• [AIM OF THE EXERCISE]: List the full name of every person named in the text below about the defamation lawsuit against the SBA List, and state the role or position the text gives each one.

• [SUPPLIED PASSAGE]:

----------

Former Ohio Representative Steve Driehaus sued the SBA List for defamation of character during the 2010 election cycle, when the anti-abortion group ran an ad campaign on the premise that Driehaus had voted for a bill “that includes taxpayer funding for abortion,” in reference to Driehaus’s vote in favor of the ACA.
Driehaus, an anti-abortion Democrat, had initially filed a complaint with the Ohio Election Commission over a billboard that said he’d voted for “taxpayer funding for abortion.” The OEC found probable cause that the statement was false, and the SBA List filed a complaint in federal court that its ads were based on the group’s own interpretation of the law. The billboard was taken down but radio ads and flyers against Driehaus continued, according to court documents. Driehaus then countersued SBA List for defamation.
SBA List is ready to go to trial, stands by its statements and said the ruling “chills free speech.”
(…)
Driehaus lost the election but Judge Timothy Black stated in a decision that the defamation lawsuit could move forward because “the express language of the PPACA does not provide for taxpayer funded abortion. That is a fact and it is clear on its face.” SBA List’s request for summary judgment on the case was denied.
“It is a very big deal when a court says you can move forward against the ‘malice’ standard,” said Paul DeMarco, Driehaus’s attoney. “This ruling allows us to go ahead with the next phase — discovery — where we believe we will find the SBA List either ignored the truth or purposely did not seek it out when making these claims.”
The Court’s opinion, the only currently available copy of which I’ve been able to find here, is fairly short and essentially deals with two issues. First, there’s the question of whether or not the statements that the SBA List made are false:
To support his position that the statements are false, Mr. Driehaus relies on the fact that the PPACA does not include any provision that appropriates taxpayer funds to pay for abortions. (Doc. 53, Ex. 1 ¶ 14) (See also supra at Section III.A.2.a). Specifically, Mr. Driehaus states:
Attached at Tabs 2 and 3 of the Affidavit are two reports issued by the Congressional Research Service, the public policy research arm of Congress. These reports set forth in detail the funds appropriated by the PPACA. Abortion is never mentioned in either report. Again, this is because the PPACA does not include any provision that appropriates taxpayer funds to pay for abortions. SBA List said the PPACA includes taxpayer funding of abortions. That is and always has been false.”

----------

• [COLLECTED DATA]:
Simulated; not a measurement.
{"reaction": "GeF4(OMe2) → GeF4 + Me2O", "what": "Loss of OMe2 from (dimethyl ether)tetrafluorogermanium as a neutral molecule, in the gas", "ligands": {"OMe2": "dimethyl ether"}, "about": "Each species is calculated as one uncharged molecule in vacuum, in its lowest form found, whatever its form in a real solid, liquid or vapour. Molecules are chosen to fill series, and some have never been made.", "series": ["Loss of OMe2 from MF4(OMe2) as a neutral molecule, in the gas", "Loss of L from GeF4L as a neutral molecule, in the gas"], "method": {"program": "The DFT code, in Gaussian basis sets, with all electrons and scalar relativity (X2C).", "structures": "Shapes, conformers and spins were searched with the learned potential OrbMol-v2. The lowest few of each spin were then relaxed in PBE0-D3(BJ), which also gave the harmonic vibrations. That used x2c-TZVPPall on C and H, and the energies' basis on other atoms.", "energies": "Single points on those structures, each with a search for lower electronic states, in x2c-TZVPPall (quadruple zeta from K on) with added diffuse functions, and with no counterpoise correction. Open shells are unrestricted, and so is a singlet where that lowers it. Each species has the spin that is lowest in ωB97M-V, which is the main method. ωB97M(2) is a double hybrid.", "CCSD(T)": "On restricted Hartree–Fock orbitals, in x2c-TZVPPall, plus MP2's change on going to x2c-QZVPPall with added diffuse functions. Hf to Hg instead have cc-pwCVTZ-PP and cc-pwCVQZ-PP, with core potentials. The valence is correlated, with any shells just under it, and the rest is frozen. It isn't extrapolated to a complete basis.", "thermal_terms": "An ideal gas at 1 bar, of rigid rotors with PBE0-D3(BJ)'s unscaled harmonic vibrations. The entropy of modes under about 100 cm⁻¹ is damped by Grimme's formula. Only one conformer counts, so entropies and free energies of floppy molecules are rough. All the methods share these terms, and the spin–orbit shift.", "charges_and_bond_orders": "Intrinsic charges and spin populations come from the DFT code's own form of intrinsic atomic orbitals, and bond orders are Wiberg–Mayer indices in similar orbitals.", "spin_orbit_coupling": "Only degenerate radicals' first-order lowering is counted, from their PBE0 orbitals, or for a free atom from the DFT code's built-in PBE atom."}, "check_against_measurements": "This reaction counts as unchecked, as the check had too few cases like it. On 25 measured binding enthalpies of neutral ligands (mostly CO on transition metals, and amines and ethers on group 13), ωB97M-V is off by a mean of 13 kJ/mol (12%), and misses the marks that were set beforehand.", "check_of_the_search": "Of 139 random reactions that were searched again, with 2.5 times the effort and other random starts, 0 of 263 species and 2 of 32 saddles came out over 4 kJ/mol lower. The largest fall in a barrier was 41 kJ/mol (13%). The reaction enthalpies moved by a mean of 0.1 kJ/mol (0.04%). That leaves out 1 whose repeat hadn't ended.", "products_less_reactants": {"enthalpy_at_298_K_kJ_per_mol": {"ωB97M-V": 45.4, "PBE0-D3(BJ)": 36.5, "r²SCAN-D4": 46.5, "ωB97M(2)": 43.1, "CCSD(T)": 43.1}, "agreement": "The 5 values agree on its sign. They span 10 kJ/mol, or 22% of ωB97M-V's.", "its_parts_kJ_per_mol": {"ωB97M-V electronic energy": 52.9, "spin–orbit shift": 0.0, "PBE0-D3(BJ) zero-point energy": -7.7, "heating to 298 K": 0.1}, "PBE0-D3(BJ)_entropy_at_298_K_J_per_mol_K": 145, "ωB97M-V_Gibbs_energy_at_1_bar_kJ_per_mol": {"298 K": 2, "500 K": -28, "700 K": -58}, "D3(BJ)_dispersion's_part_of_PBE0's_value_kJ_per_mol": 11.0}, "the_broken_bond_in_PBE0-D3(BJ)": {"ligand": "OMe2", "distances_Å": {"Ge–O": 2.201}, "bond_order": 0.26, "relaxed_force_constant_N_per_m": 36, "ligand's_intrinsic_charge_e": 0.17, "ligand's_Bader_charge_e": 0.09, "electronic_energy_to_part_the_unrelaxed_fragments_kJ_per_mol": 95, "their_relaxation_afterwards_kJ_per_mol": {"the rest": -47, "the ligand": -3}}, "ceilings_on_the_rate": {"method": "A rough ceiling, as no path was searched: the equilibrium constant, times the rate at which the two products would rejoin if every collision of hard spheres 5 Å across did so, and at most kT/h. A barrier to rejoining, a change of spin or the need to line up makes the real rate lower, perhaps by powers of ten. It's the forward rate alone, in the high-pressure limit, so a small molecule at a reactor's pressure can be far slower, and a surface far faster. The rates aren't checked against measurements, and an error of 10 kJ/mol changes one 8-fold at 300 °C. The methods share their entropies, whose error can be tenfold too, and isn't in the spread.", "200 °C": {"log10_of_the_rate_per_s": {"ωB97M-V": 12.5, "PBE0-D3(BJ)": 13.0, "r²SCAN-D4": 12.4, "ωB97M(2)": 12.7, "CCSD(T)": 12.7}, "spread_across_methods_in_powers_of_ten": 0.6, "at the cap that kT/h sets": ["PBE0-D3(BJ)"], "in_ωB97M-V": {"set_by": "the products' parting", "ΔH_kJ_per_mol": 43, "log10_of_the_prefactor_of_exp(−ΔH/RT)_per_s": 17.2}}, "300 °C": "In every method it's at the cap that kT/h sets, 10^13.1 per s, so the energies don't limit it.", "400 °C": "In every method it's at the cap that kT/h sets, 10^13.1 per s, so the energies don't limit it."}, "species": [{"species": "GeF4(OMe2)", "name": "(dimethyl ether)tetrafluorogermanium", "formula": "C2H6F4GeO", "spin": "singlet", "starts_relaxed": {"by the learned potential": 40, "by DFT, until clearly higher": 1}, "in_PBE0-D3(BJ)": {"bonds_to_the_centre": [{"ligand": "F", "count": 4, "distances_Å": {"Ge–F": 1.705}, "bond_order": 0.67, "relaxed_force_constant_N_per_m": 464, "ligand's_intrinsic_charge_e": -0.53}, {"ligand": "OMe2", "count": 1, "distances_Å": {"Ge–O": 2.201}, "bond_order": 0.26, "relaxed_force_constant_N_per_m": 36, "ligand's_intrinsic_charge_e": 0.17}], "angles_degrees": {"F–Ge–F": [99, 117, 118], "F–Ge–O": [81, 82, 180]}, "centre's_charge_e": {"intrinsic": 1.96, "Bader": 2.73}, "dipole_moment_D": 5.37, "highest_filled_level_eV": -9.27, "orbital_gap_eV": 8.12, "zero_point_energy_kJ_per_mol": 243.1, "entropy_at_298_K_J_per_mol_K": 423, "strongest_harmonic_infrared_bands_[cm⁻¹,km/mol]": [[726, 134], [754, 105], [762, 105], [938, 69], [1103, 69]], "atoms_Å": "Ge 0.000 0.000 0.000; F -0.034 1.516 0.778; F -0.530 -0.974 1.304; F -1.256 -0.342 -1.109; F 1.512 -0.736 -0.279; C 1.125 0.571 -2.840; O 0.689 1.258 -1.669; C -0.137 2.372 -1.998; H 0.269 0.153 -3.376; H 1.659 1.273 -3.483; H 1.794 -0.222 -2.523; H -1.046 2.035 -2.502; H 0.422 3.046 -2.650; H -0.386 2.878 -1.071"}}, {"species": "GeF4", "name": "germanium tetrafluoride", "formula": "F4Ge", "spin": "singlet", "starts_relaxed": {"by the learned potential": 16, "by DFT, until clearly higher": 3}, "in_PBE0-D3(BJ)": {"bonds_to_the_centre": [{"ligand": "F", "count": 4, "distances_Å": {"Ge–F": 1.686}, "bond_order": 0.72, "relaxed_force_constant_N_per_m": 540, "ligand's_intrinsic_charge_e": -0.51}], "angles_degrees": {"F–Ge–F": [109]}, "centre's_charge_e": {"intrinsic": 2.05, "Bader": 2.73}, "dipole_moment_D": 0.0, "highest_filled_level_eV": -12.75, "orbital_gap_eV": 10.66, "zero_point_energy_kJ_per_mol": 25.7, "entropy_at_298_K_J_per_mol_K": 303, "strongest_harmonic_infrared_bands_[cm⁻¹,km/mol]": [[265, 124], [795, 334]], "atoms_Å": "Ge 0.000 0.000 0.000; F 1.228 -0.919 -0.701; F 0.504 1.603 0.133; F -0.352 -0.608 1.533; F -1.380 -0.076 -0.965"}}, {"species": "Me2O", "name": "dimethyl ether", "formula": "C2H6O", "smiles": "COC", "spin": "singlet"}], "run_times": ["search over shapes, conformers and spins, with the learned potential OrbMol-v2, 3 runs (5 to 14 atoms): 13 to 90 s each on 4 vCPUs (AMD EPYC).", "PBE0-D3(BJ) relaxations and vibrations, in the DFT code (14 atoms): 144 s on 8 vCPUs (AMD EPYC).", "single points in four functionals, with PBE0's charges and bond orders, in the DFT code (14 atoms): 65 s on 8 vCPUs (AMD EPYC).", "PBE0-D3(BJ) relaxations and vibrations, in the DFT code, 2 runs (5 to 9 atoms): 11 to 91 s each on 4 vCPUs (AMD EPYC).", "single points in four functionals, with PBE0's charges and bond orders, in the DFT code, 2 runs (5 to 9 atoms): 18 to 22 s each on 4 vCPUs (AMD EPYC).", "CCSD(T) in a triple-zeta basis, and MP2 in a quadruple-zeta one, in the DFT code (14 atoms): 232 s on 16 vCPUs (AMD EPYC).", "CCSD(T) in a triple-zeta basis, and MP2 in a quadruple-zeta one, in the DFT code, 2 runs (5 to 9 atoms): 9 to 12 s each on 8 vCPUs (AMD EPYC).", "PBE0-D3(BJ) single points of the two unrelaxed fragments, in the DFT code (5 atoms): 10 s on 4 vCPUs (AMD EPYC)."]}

----------

• [EXERCISE ANSWER]: Steve Driehaus, former Ohio Representative; Timothy Black, judge; Paul DeMarco, attorney for Driehaus.